7 years Ago, MarcWites
Most stockbrokers and investment advisers are paid based on a percentage of the value of trades of the investments in your portfolio. (This does not apply to brokers who trade “managed accounts” or who are paid based on the total assets in an account.)
When stockbrokers are paid commissions, these amounts are deducted from your investments. Therefore, it follows that the more trades made by such brokers, the more they earn. Honest brokers, who function for your best interests, will make or recommend only trades which are necessary to maximize the performance of your holdings.
However, when paid based on your trades, there is a temptation fordishonest brokers to try to earn extra money by making more trades, even if this is not the best strategy for your portfolio. “Churning” is the excessive buying and selling of stocks or other investments motivated by the broker’s desire to increase commissions as opposed to your best interests. This excessive trading is unethical, a violation of securities law, and may give you the right to seek compensation from your broker. In addition, excessive trading of your holdings may be illegal even if it was not motivated by your stockbroker’s desire to increase commissions.

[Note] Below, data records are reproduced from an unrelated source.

Rb3Mo2I9 (R3m); r2SCAN meta-GGA; largest atomic moment 2.24 μB; magnetisation 0.00 T
Cr<sub>2</sub>MoTe<sub>6</sub> (P3m1); r2SCAN meta-GGA; largest atomic moment 2.88 μB; magnetisation 0.00 T; size of the spin polarisation at Fermi level 0.0 %; lead of parallel spins over the best other order -15 meV per magnetic atom
Zr3Se2Br6 (P-3m1); r²SCAN+rVV10; largest atomic moment 0.18 μB; magnetisation 0.00 T; size of the spin polarisation at Fermi level 0.0 %; lead of parallel spins over the best other order -4 meV per magnetic atom
NiO(OH) (P21/m); r²SCAN+U; largest atomic moment 1.65 μB; magnetisation 0.34 T; lead of parallel spins over the best other order 4 meV per magnetic atom
manganese silicon nitride (Pna2<sub>1</sub>); r2SCAN meta-GGA; largest atomic moment 3.86 μB; magnetisation 0.00 T; lead of parallel spins over the best other order -264 meV per magnetic atom
AuF<sub>8</sub>Sn (C2/m); r2SCAN meta-GGA; largest atomic moment 0.46 μB; magnetisation 0.00 T; lead of parallel spins over the best other order -8 meV per magnetic atom
CrMnB8 (P2/m); r2SCAN meta-GGA; largest atomic moment 0.73 μB; magnetisation 0.13 T; size of the spin polarisation at Fermi level 9 %; lead of parallel spins over the best other order 2 meV per magnetic atom
BrEuO<sub>4</sub>Sb<sub>2</sub> (P4/mmm); r2SCAN meta-GGA (remark: the magnetic order is undecided); largest atomic moment 6.01 μB; magnetisation 0.00 T; size of the spin polarisation at Fermi level 0.0 %; lead of parallel spins over the best other order -2 meV per magnetic atom
iron trifluoride (P6<sub>3</sub>22); r2SCAN meta-GGA; largest atomic moment 3.99 μB; magnetisation 0.00 T; lead of parallel spins over the best other order -166 meV per magnetic atom [expt.: FeF3 (R-3c): saturation magnetisation 0.004 T (300 K, weak net moment of antiferromagnet); FeF3 (pyrochlore, Fd-3m): ordered moment 3.32 μB (for Fe, neutron diffraction)]
Ba<sub>2</sub>KO<sub>6</sub>Os (P2<sub>1</sub>/c); r2SCAN meta-GGA (remark: the magnetic order is undecided); largest atomic moment 0.42 μB; magnetisation 0.07 T; size of the spin polarisation at Fermi level 100 %; lead of parallel spins over the best other order 2 meV per magnetic atom
Cl<sub>6</sub>GdNaRb<sub>2</sub> (P2<sub>1</sub>/c); r2SCAN meta-GGA (remark: the magnetic order is undecided); largest atomic moment 6.94 μB; magnetisation 0.27 T; lead of parallel spins over the best other order 0.0 meV per magnetic atom
Ca<sub>2</sub>GdO<sub>6</sub>Ru (C2/m); r2SCAN meta-GGA; largest atomic moment 6.81 μB; magnetisation 0.00 T; lead of parallel spins over the best other order -32 meV per magnetic atom
MnNbO<sub>4</sub> (I4<sub>1</sub>md); r²SCAN+rVV10; largest atomic moment 3.28 μB; magnetisation 0.70 T; lead of parallel spins over the best other order 17 meV per magnetic atom
Fe<sub>3</sub>GeO<sub>6</sub> (R3); r²SCAN+rVV10 (remark: the magnetic order is undecided); largest atomic moment 3.75 μB; magnetisation 0.00 T; lead of parallel spins over the best other order -117 meV per magnetic atom
Ba<sub>6</sub>Fe<sub>3</sub>Ge<sub>5</sub>Po<sub>5</sub> (R-3m); r2SCAN meta-GGA (remark: the magnetic order is undecided); largest atomic moment 2.61 μB; magnetisation 0.14 T; size of the spin polarisation at Fermi level 31 %; lead of parallel spins over the best other order 0.0 meV per magnetic atom
Co<sub>3</sub>Ni<sub>3</sub>Pt<sub>2</sub> (R-3m); r2SCAN meta-GGA; largest atomic moment 2.08 μB; magnetisation 1.10 T; size of the spin polarisation at Fermi level 64 %; lead of parallel spins over the best other order 106 meV per magnetic atom
CePtSi<sub>3</sub> (I4mm); r2SCAN meta-GGA; largest atomic moment 0.91 μB; magnetisation 0.12 T; size of the spin polarisation at Fermi level 43 %; lead of parallel spins over the best other order 3 meV per magnetic atom
copper(III) fluoride (I4/mcm); r2SCAN meta-GGA; largest atomic moment 1.09 μB; magnetisation 0.00 T; lead of parallel spins over the best other order -385 meV per magnetic atom
La<sub>2</sub>Ni<sub>15</sub>Rh<sub>2</sub> (R-3m); r2SCAN meta-GGA; largest atomic moment 0.67 μB; magnetisation 0.45 T; size of the spin polarisation at Fermi level 64 %; lead of parallel spins over the best other order 39 meV per magnetic atom
scheelite-type yttrium chromate(V); r2SCAN meta-GGA (remark: the magnetic order is undecided); largest atomic moment 0.78 μB; magnetisation 0.17 T; size of the spin polarisation at Fermi level 100 %; lead of parallel spins over the best other order 1 meV per magnetic atom
SrMnZnGe2 (I-4m2); r2SCAN meta-GGA; largest atomic moment 3.83 μB; magnetisation 0.45 T; size of the spin polarisation at Fermi level 41 %; lead of parallel spins over the best other order 9.8 meV per magnetic atom
As<sub>3</sub>Mn<sub>4</sub>Sb (P-6m2); r2SCAN meta-GGA; largest atomic moment 3.79 μB; magnetisation 1.17 T; size of the spin polarisation at Fermi level 7 %; lead of parallel spins over the best other order 34 meV per magnetic atom
GaNb<sub>4</sub>Se<sub>4</sub>Te<sub>4</sub> (F-43m); DFT (PBE); largest atomic moment 0.14 μB; magnetisation 0.03 T; size of the spin polarisation at Fermi level 70 %; lead of parallel spins over the best other order 1 meV per magnetic atom
GeLi<sub>2</sub>MnO<sub>4</sub> (Pc); r2SCAN meta-GGA; largest atomic moment 3.98 μB; magnetisation 0.00 T; lead of parallel spins over the best other order -4 meV per magnetic atom
NiTi<sub>2</sub> (I4/mcm); r2SCAN meta-GGA; largest atomic moment 0.04 μB; magnetisation 0.03 T; size of the spin polarisation at Fermi level 3 %; lead of parallel spins over the best other order 0.0 meV per magnetic atom
BaFe<sub>2</sub>Se<sub>4</sub> (I4/m); r2SCAN meta-GGA; largest atomic moment 3.27 μB; magnetisation 0.00 T [expt.: ordered moment 2.09 μB (for Fe, 2 K, neutron powder diffraction)]
Co<sub>2</sub>O<sub>6</sub>SrTh (P1); r²SCANh; largest atomic moment 2.95 μB; magnetisation 0.00 T; lead of parallel spins over the best other order -14 meV per magnetic atom
Al<sub>2</sub>Ge<sub>2</sub>Sc<sub>3</sub>Ti<sub>3</sub> (P2<sub>1</sub>/m); DFT (PBE); largest atomic moment 0.42 μB; magnetisation 0.00 T; size of the spin polarisation at Fermi level 0.0 %; lead of parallel spins over the best other order -8 meV per magnetic atom
Cu<sub>2</sub>F<sub>7</sub>Na<sub>2</sub> (C2/c); r2SCAN meta-GGA; largest atomic moment 1.02 μB; magnetisation 0.00 T; size of the spin polarisation at Fermi level 0.0 %; lead of parallel spins over the best other order -17 meV per magnetic atom
Ca<sub>4</sub>MnS<sub>5</sub> (R-3m); r2SCAN meta-GGA; largest atomic moment 4.47 μB; magnetisation 0.00 T; lead of parallel spins over the best other order -2 meV per magnetic atom
N<sub>4</sub>NiTi<sub>3</sub> (P2<sub>1</sub>/m); r2SCAN meta-GGA (remark: the magnetic order is undecided); largest atomic moment 0.77 μB; magnetisation 0.00 T; size of the spin polarisation at Fermi level 0.0 %; lead of parallel spins over the best other order -2 meV per magnetic atom
F<sub>6</sub>NiPdRb<sub>2</sub> (P4/mmm); HSE06 hybrid DFT; largest atomic moment 1.74 μB; magnetisation 0.00 T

A trusted adviser with expertise on these issues, such as an attorney experienced in stockbroker fraud and securities fraud, can help you to determine whether or not you might have a claim against your stockbroker. They will need to review your account statements to determine the frequency and volume of trades and whether the trades were logically related to your investment goals. The attorney may consult with an accounting expert to evaluate the case, and figure out what can be proved with regard to your “damages” – meaning the amount you could recover, including any losses to your portfolio resulting from the unauthorized trades and the commissions paid to your broker as a result of improper trades.